SCORE!!! I found it, I found it!
When I was about 10 years old, my Part 15 broadcasting hobby/career started with a Remco Caravelle, a combo AM RX/TX Jetson looking toy.
SCORE!!! I found it, I found it!
When I was about 10 years old, my Part 15 broadcasting hobby/career started with a Remco Caravelle, a combo AM RX/TX Jetson looking toy.
Not being satisfied to be an Appliance Operator, I found a book at the libray full of simple projects.
“Using Electronics” written by Harry Zarchy contained a one transistor AM transmitter. I’ve been searching for this book for sometime now to complement my Radio collection.
Some kind sole has made the complete book available online. Follow This Link to check it out. Circuit number 20 is the one that captivated me.
Carl Blare says
Very Nice Book
That is a good book for learning from the start, or, if you’re a regular part 15 person like I am, going back to basics to learn some blank bits of knowledge that flew away.
MICRO1700 says
Remco Caravelle
I remember seeing the TV commercial
for the Remco Caravelle when I was about
six years old.
By the way, I believe Rush Limbaugh (I have no
opinion about him, but he is a part of broadcast
history) started out with one of those when he
was about 10. He would broadcast radio shows
in his house to his mother.
Somewhere on the net, I read that a fan had found
one and had given it to Rush as a keepsake.
Somewhere on the net is a nice letter of thanks from
Rush to this fan, for bringing back a Remco Caravelle,
many years later.
I don’t intend to start a thread on Rush Limbaugh, but he did the
same broadcasting experiments we did at that early age, I guess.
So – JUST for trivia’s sake this is:
Bruce, DOGRADIO STUDIO 2
Carl Blare says
Another Historic Radio Man
Another historic radio man is Alex Jones, and for about a year his radio programs have been absent from archive.org, where he was once posted under a Creative Commons License with commercials removed.
Starting yesterday, Alex Jones is again available at archive.org marked as “community audio.”
I don’t know how he started broadcasting in his beginning years.
RFB says
Early Days
“I don’t know how he started broadcasting in his beginning years.”
Alex started out in Austin Texas on a local AM station (can’t remember the call letters) as a talk show host on outdoor stuff like camping, survival and hunting. I used to listen to his program on a regular basis from 88 thru 94. Around that time he slowly morphed the show over to news related stuff that had direct impacts on things like gun control, blocking off public lands and hunting zones..things like that. It may have been the first WTC bombing (parking basement) that triggered Alex’s itchy finger to revamp the entire show.

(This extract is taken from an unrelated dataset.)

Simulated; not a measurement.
{"formula": "CaSeO4", "space_group": "P2_1/c", "property": "elastic stiffness", "method": {"name": "r²SCAN, from the stresses under strains of about 1% with the atoms relaxed, at 0 K", "program": "dft", "known_error": "In our tests of r²SCAN on semiconductors and insulators without moments, the bulk modulus was typically 6% from the measured one (167 crystals), and the shear modulus 4%, mostly too high (57)."}, "notes": ["The constants are the independent ones, in Voigt's notation, with x along a and y in the plane of a and b.", "The first three moduli are a polycrystal's, as Hill's means of Reuss's and Voigt's bounds, and they give the sound speeds and the Debye temperature. The hydrostatic bulk modulus is a single crystal's, in the limit of zero pressure. The minimum conductivity is Cahill's estimate of what vibrations alone would carry in the same solid fully disordered, at high temperature, and isn't the crystal's.", "An elastically stable crystal can still have unstable vibrations.", "The remaining notes are on the crystal's structure and ground state.", "A real form can lie above another if it is made at high pressure or temperature. DFT can also misrank two forms, as r²SCAN puts rutile above anatase, and hcp Co above bcc.", "The gap in r²SCAN is typically 20 to 30% too narrow, by our tests."], "caution": "The crystal's structure or ground state is in some doubt; see the notes after the results.", "values": {"bulk_modulus_GPa": 69.7, "shear_modulus_GPa": 33.5, "young_modulus_GPa": 86.6, "poisson_ratio": 0.29, "elastically_stable": true, "elastic_constants_GPa": {"C11": 124, "C12": 33.1, "C13": 47.7, "C22": 118, "C23": 54.8, "C33": 116, "C44": 36.8, "C55": 30.8, "C66": 29.7, "C15": 4.3, "C25": -4.5, "C35": -8.8, "C46": -3.6}, "density_g_per_cm3": 3.87, "hydrostatic_bulk_modulus_GPa": 69.4, "bulk_modulus_bounds_GPa": [69.4, 69.9], "shear_modulus_bounds_GPa": [32.7, 34.3], "universal_anisotropy_index": 0.25, "bulk_over_shear_modulus": 2.08, "young_moduli_along_x_y_z_GPa": [101, 91.1, 79.5], "linear_compressibilities_along_x_y_z_per_TPa": [5.05, 5.16, 4.19], "longitudinal_sound_speed_km_per_s": 5.44, "transverse_sound_speed_km_per_s": 2.94, "mean_sound_speed_km_per_s": 3.29, "debye_temperature_K": 415, "minimum_lattice_thermal_conductivity_W_per_m_K": 1.1}, "measured": ["Measured on CaSeO4 (tetragonal, I41/a): density 3.93 g/cm³."], "structure": {"cell": {"a": 6.691, "b": 7.088, "c": 8.316, "beta": 127.12}, "sites": [["Ca", "4e", 0.1876, 0.149, 0.2788], ["Se", "4e", 0.3107, 0.6621, 0.195], ["O", "4e", 0.1197, 0.6546, 0.607], ["O", "4e", 0.1772, 0.5008, 0.2438], ["O", "4e", 0.3432, 0.6018, 0.0208], ["O", "4e", 0.3993, 0.2095, 0.1131]], "relaxed_in": "r²SCAN", "starting_structure": "a calculated one from the Materials Project"}, "ground_state": {"method": "r²SCAN", "program": "dft", "energy_above_hull_meV_per_atom": 8, "magnetic_order": "none"}, "notes_on_the_results": {"notes": ["The remaining notes are on the crystal's structure and ground state.", "The crystal lies 8 meV per atom above another structure of this formula, one from the Materials Project in space group Cmce."]}, "run_times": {"this_property": ["r²SCAN relaxation in a fixed cell for the elastic constants, 9 runs (24 atoms, 60 k-points): from 21 s (1 step) to 2.0 min (6 steps) on 4 vCPUs, summing to 9.8 min."]}}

And eventually, it all morphed into what he is doing today..especially after Sept, 2001.
RFB
psadek says
Remco Caravelle
Wow! I had a Remco Caravelle too! I remember saving up about eight bucks (a good-sized chunk of change for a kid in those days), and riding my bike to the grocery store to buy one. I could transmit from upstairs to downstairs all I wanted 🙂
I eventually ended up in commercial broadcasting. And now, having just inherited a retired computer from my current employer, I’m about to start a Part 15 AM station.
History really DOES repeat itself!
Carl Blare says
Beginner’s Tales
Several things have swirled together to remind me of an early day experience from around 1961. The several things include this thread about early memories, the nearby thread about measurement devices, and a streaming listener whose IP address is in Overland Park, Kansas.

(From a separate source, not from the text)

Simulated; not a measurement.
{"formula": "Mg2AuZn", "space_group": "P4/mmm", "property": "Bader charges", "method": {"name": "r²SCAN, with Bader's analysis of the density", "program": "our DFT code", "known_error": "In our tests on over 100 crystals, our DFT code's and VASP's mean charges of an element differed by 0.01 e in the median, and by about 0.3 e at most, in perchlorates, where our DFT code's match a calculation with all the electrons."}, "notes": ["A Bader charge is not an oxidation state: in a salt it's usually smaller, and in an alloy it also counts how the atoms share the space.", "Our own script averages the atoms' charges, and gives any maximum of the density on a bond between two like atoms of a non-metal or metalloid to those atoms.", "Electrons between the atoms, as in an electride, count as an atom's unless the density has a maximum there.", "The values leave out spin–orbit coupling."], "caution": "The crystal's structure or ground state is in some doubt; see the notes after the results.", "structure": {"cell": {"a": 3.315, "c": 6.343}, "sites": [["Mg", "2g", 0, 0, 0.2458], ["Au", "1c", 0.5, 0.5, 0], ["Zn", "1d", 0.5, 0.5, 0.5]], "relaxed_in": "r²SCAN", "starting_structure": "a calculated one from the Alexandria database"}, "values": {"mean_charges_e": {"Mg": 1.58, "Au": -1.89, "Zn": -1.28}, "mean_basin_volumes_Å3": {"Mg": 6.0, "Au": 31.0, "Zn": 26.7}}, "ground_state": {"method": "r²SCAN", "program": "our DFT code", "energy_above_hull_meV_per_atom": 57, "magnetic_order": "none"}, "notes_on_the_results": {"notes": ["The remaining notes are on the crystal's structure and ground state.", "The crystal's relaxation began in space group Pmmm with 4 atoms in the primitive cell, and ended within 0.03 Å of the higher symmetry of space group P4/mmm.", "Another structure of this formula, one built by analogy with a form of Mg₂CuZn, in space group Cmcm, lies 51 meV per atom below the crystal."]}, "run_times": {"this_property": ["Our DFT code, r²SCAN single point with Bader charges (4 atoms, 3,060 k-points): 39 s on 4 vCPUs (Intel Xeon)."]}}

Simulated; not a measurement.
{"formula": "TiW7", "space_group": "R-3m", "property": "Bader charges", "method": {"name": "r²SCAN, with Bader's analysis of the density", "program": "our DFT code", "known_error": "In our tests on over 100 crystals, our DFT code's and VASP's mean charges of an element differed by 0.01 e in the median, and by about 0.3 e at most, in perchlorates, where our DFT code's match a calculation with all the electrons."}, "notes": ["Sites are numbered by element in the order of the structure's list, and are given only where an element's atoms differ by 0.05 e or more.", "A Bader charge is not an oxidation state: in a salt it's usually smaller, and in an alloy it also counts how the atoms share the space.", "Our own script averages the atoms' charges, and gives any maximum of the density on a bond between two like atoms of a non-metal or metalloid to those atoms.", "Electrons between the atoms, as in an electride, count as an atom's unless the density has a maximum there.", "The values leave out spin–orbit coupling."], "values": {"mean_charges_e": {"Ti": 1.24, "W": -0.18}, "charges_of_unlike_sites_e": {"W1": -0.06, "W2": -0.27, "W3": -0.12}, "mean_basin_volumes_Å3": {"Ti": 9.6, "W": 16.7}}, "structure": {"cell": {"a": 8.949, "c": 10.964}, "sites": [["Ti", "6c", 0, 0, 0.1259], ["W", "6c", 0, 0, 0.3763], ["W", "18h", 0.1662, 0.8338, 0.7084], ["W", "18h", 0.1668, 0.8332, 0.2087]], "relaxed_in": "r²SCAN", "starting_structure": "a calculated one from the Alexandria database"}, "ground_state": {"method": "r²SCAN", "program": "our DFT code", "energy_above_hull_meV_per_atom": 3, "magnetic_order": "none"}, "run_times": {"this_property": ["Our DFT code, r²SCAN single point with Bader charges (16 atoms, 500 k-points): 31 s on 16 vCPUs (AMD EPYC)."]}}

Just out of high school I was on the staff of a new FM station and recall that about once a month the station needed to schedule 15-minutes of silence so a monitoring company in Overland Park, Kansas, could read the frequency tolerance from our station. Then they would send (I think by post card) the results for attachment to the station’s logs.
There were far fewer FM stations in those days, so I assume frequency measurement is no longer done over such a long distance (we were in St. Louis, Missouri).